LONDON -- Britain has no contingent liability from the government's assurances to Nissan that the Japanese carmaker's new investments will not suffer when the UK leaves the European Union, the head of the National Audit Office said.
The government said in October it assured Nissan that its new investment in a plant in Britain would be competitive after Brexit. It also said it had not given any explicit promise of compensation for any future EU tariffs on British car exports.
The government has so far refused to publish the letter it sent to Nissan, but the head of Britain's spending watchdog, Amyas Morse, said on Tuesday he had examined it and received assurances from Britain's business ministry that Britain had no potential liabilities from its discussions with Nissan.
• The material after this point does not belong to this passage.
"spread": "0.42 eV (31%)"}, "vibrations": "from the clean face and estimated", "log10_prefactor_per_second_at_250_C": 13.1, "notes_on_the_results": {"doubts": ["By r²SCAN+rVV10 at 250 °C its product mostly falls back, so its rate rests on the assumed further step, and would be higher if that is quicker, as when its parts move apart on the metal or one of them desorbs.", "The search moved inhibitors by up to 2.4 Å across the face, and the energies include that. No barrier to those moves was calculated, so the layer may block more than this shows."]}}, "log10_rate_of_the_fastest_reaction_per_site_per_second": {"r²SCAN+rVV10": [-0.4, -0.6, -2.4], "rev-vdW-DF2": [1.3, -1.3, -3.2], "optB88-vdW": [3.8, 2.7, 0.2], "spread": [4.2, 4.0, 3.4]}}, "SiOCH": "It wasn't calculated, since this layer stays at none of these temperatures, by any of the methods."}, "comparison": {"about": "These are calculated steps on ideal slabs, and no forecast of whether or where a film grows, even where the methods agree. A rule that we built on such steps called 22 of 50 published cases of selective deposition rightly (44%), where always saying “no selectivity” gets 25. What follows comes from the same states as the rates above. The precursor's uptake is how often an empty site gains it for at least a second. Where the bound molecule stays that long, every collision is assumed to count, less any that a calculated saddle before that state turns back. Otherwise it's the collisions times the chance of its likeliest reaction that leaves its central atom there. It has a range where a product can fall back or carry that atom off, or where the whole molecule, if it ignored its neighbours, would fill most sites but leaves within a second, as the further step that uses that state up takes a second or no time. By our own criterion the inhibitor stays where a lone molecule takes the layer's form within 100 s at 100 Pa, and then can't return to the gas within a second. A form that loses an H to a metal, or an acidic one to a bare metallic nitride's N or a metal's adsorbed O (whose hop to the metal is assumed), stays instead unless it's over 0.2 eV uphill in free energy, with that H adsorbed or gone as H₂ at 0.1 Pa, and always where we lack the H's energy. The layer is then taken to be complete, unless heat removes one of its molecules, or takes one over the top of a scission on a metal, within a second, which may only thin it, and the precursor then has no rate. Where no form stays the surface is taken to be clean, and where only another form does, whose layer wasn't calculated, the precursor has no rate. A layer is full by our own cut-off on what a further molecule gains, and a missing molecule's site is as it was before the inhibitor came. Further bonds, cross-links and reactions of a molecule's leftover ligands are left out, and only a few sorts of loss were searched.", "the_inhibitor's_fate": {"Ru(0001)": {"note": "These leave out its decomposition, which has no calculated rate.", "r²SCAN+rVV10": ["stays unless it decomposes", "stays unless it decomposes", "stays unless it decomposes"], "rev-vdW-DF2": ["stays unless it decomposes", "stays unless it decomposes", "stays but may not fill its layer"], "optB88-vdW": ["stays unless it decomposes", "stays unless it decomposes", "stays but may not fill its layer"]}, "SiOCH": {"r²SCAN+rVV10": ["reacts too slowly to stay", "reacts too slowly to stay", "reacts too slowly to stay"], "rev-vdW-DF2": ["reacts too slowly to stay", "reacts too slowly to stay", "reacts too slowly to stay"], "optB88-vdW": ["reacts too slowly to stay", "reacts too slowly to stay", "reacts too slowly to stay"], "HSE06-D3(BJ)": ["reacts too slowly to stay", "reacts too slowly to stay", "reacts too slowly to stay"], "ωB97M-V": ["reacts too slowly to stay", "reacts too slowly to stay", "reacts too slowly to stay"]}}, "log10_of_the_precursor's_uptake_on_Ru(0001)_over_that_on_SiOCH": {"without the inhibitor": {"r²SCAN+rVV10": [13.9, 11.4, 9.7], "rev-vdW-DF2": [12.8, 10.5, 9.0], "optB88-vdW": [10.0, 8.2, 7.0], "spread": [3.9, 3.2, 2.7]}, "with a full layer wherever the inhibitor stays": {"r²SCAN+rVV10": ["-4.6 to -2.5", "-4.7 to -2.9", "-4.6 to -3.1"], "rev-vdW-DF2": [-6.3, -6.0, -5.7], "optB88-vdW": [-6.3, -6.0, -5.8], "spread": [3.8, 3.1, 2.7]}, "with one molecule missing from each such layer": {"r²SCAN+rVV10": ["12.4 to 13.9", "6.8 to 11.4", "3.1 to 9.6"], "rev-vdW-DF2": ["10.2 to 12.8", "5.0 to 10.5", "1.7 to 8.9"], "optB88-vdW": [10.0, "6.8 to 8.2", "3.1 to 7.0"], "spread": [3.9, 3.2, 2.6]}}, "at_250_C": {"the inhibitor": "By r²SCAN+rVV10, on Ru(0001) the inhibitor stays unless it decomposes, and on SiOCH it reacts too slowly to stay. On Ru(0001) H₂ removes a better-held molecule of the layer in about 10^1 s (C₅H₇O₂* + H₂ → Hacac + H* (one of its paths), +1.2 eV), which may only thin it, as it's crowded. What that leaves can differ from the calculated gap. On Ru(0001) no rate is given for the layer's loss by heat. The film's own surface is like Ru(0001), so in this model further doses of the inhibitor would fare on the film as they do there.", "without the inhibitor": "By r²SCAN+rVV10, on Ru(0001) the precursor binds by 4.4 eV and stays, and is assumed to be taken up at every collision, which is an upper limit, as any barrier on its way in is left out. On Ru(0001) its bound state already has a bond far longer than in the gas, and so is partly reacted. On SiOCH the precursor is taken up by reacting (O–H* + Ru(EtCp)(NC₄H₄) → O–Ru(EtCp)* + pyrrole), at about 10^-7 s⁻¹. Its calculated uptake is at least tenfold faster on Ru(0001) by all 3 methods.", "with a full layer wherever the inhibitor stays": "By r²SCAN+rVV10, on Ru(0001) the precursor is taken up by reacting (Ru(EtCp)(NC₄H₄) → C₁₁H₁₂NRu* + H*, by C–H scission), at under 10^-10 s⁻¹. On Ru(0001) the inhibitors move aside by up to 4.0 Å, with no barrier calculated for that, so the layer may block more than this. On Ru(0001) part of that reaction's way has no calculated top, so the rate may be too high. On Ru(0001) that reaction may have an easier way than the one that is given, so the rate may be too low. On Ru(0001) that holds only if the H that it loses doesn't return, which is unlikely unless it reacts further, as the step is uphill in free energy even with that H gone as H₂. On SiOCH the precursor is taken up by reacting (O–H* + Ru(EtCp)(NC₄H₄) → O–Ru(EtCp)* + pyrrole), at about 10^-7 s⁻¹. Its calculated uptake is at least tenfold faster on SiOCH by all 3 methods. It's under 10^-4 s⁻¹ on both by all 3 methods.", "with one molecule missing from each such layer": "By r²SCAN+rVV10, on Ru(0001) the precursor is taken up by reacting (Ru(EtCp)(NC₄H₄) → Ru(EtCp)* + NC₄H₄*), at about 10^0 s⁻¹, or at about 10^4 s⁻¹ if that product, which can fall back, is used up at once. On Ru(0001) the inhibitors move aside by up to 2.4 Å, with no barrier calculated for that, so the layer may block more than this. On Ru(0001) some sorts of reaction weren't searched, and could be faster. On SiOCH the precursor is taken up by reacting (O–H* + Ru(EtCp)(NC₄H₄) → O–Ru(EtCp)* + pyrrole), at about 10^-7 s⁻¹. Its calculated uptake is at least tenfold faster on Ru(0001) by all 3 methods."}}, "run_times": {"about": "Measured hours of all the calculations that this pair draws on, most of which other records share. A card is a GPU.", "programs": ["dft", "dft", "PET-MAD-S 1.6.0", "dft-python", "simple-dftd3 1.7"], "r²SCAN+rVV10": {"core_hours": 1764.91}, "rev-vdW-DF2": {"core_hours": 231.33}, "optB88-vdW": {"core_hours": 211.88}, "HSE06-D3(BJ)": {"core_hours": 23.68, "card_hours": 0.05}, "ωB97M-V": {"core_hours": 100.65, "card_hours": 0.12}, "searches, and other runs": {"core_hours": 687.72, "card_hours": 0.3}}}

"I am satisfied there is no identifiable contingent liability," Morse told the head of parliament's Treasury Committee, Andrew Tyrie, in a letter.
Morse said he received written assurances from the ministry that "there are no other letters to Nissan on this matter and that nothing was discussed in the relevant meetings that might be understood as an additional commitment by HM Government."
Britain's opposition Labour Party has called on the government to disclose details of its assurances to Nissan.
Nissan said in October that it will continue to build the Qashqai compact SUV at its factory in Sunderland, England, when the new generation is launched and will add a further model - the X-Trail.